Skip to main content

Front-end Solutions for Parsing URLs

Free2016-08-27#JS#利用a标签解析URL#正则解析URL#javascript URL class#如何解析URL串

Busy every day, but can't recall what I've been busy with

Preface

July 11th - August 27th, a month and a half passed incredibly fast when measured in weeks.

Busy every day, but can't recall what I've been busy with. During this period:

  • Haven't picked up any new books (occasionally flipped through Node and JS books while writing blogs, as I tend to forget some content)

  • Read 1.5 prose essays

  • Charged Kindle twice, but never used it

  • Studied Japanese up to Lesson 7

  • Monday FEX Weekly (once published on Tuesday), Friday Qiwu Weekly (this week's mock Taobao Maker Festival panorama from Altimeter Labs was quite nice)

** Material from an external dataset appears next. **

Calculated properties

Within hybrid DFT (HSE06), Cs8In4SeCl19 (I4/mmm, No. 139) (remark: doubtful: the run may have ended in a false, metastable or unconverged electronic or spin state) is found to have a calculated widest DOS gap near the Fermi level EF of 2.676 eV and a calculated gap between the highest occupied and lowest unoccupied levels of 0.000 eV.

What books have you been reading recently? Any recommendations?

Japanese books. Don't have large blocks of time to read. Will have time once I'm more proficient with daily work.

Is that really the case? Why don't I have large blocks of time?

I. Problem Overview

Please use URL standard methods to extract the host, then judge the host. Don't judge character by character.

This is the scenario: the current page's query string carries a url parameter, and we need to parse out the hostname from it.

location.hostname can retrieve the current page's hostname, but what about any arbitrary URL string? Is there a non-regex solution?

I previously thought there wasn't one. From memory, JS API didn't provide new URL() or similar, thinking regex parsing was necessary.

When I raised this question while hanging out, three experienced developers instantly gave me three solutions.

II. Solutions

A standard URL format is: scheme://domain:port/path?query_string#fragment_id. Simple regex capture can parse this easily.

There are also some strange (carefully constructed) URLs:

http://www.example.com/public/page/2015/index.html?url=http://12.23.34.45/hack.html?http://www.example.com//check.htm

http://www.example.com/public/page/2015/index.html?url=http://www.example.com @12.23.34.45/hack.html

P.S. To make it clearer, the url parameter part wasn't encoded. These parameters look malicious.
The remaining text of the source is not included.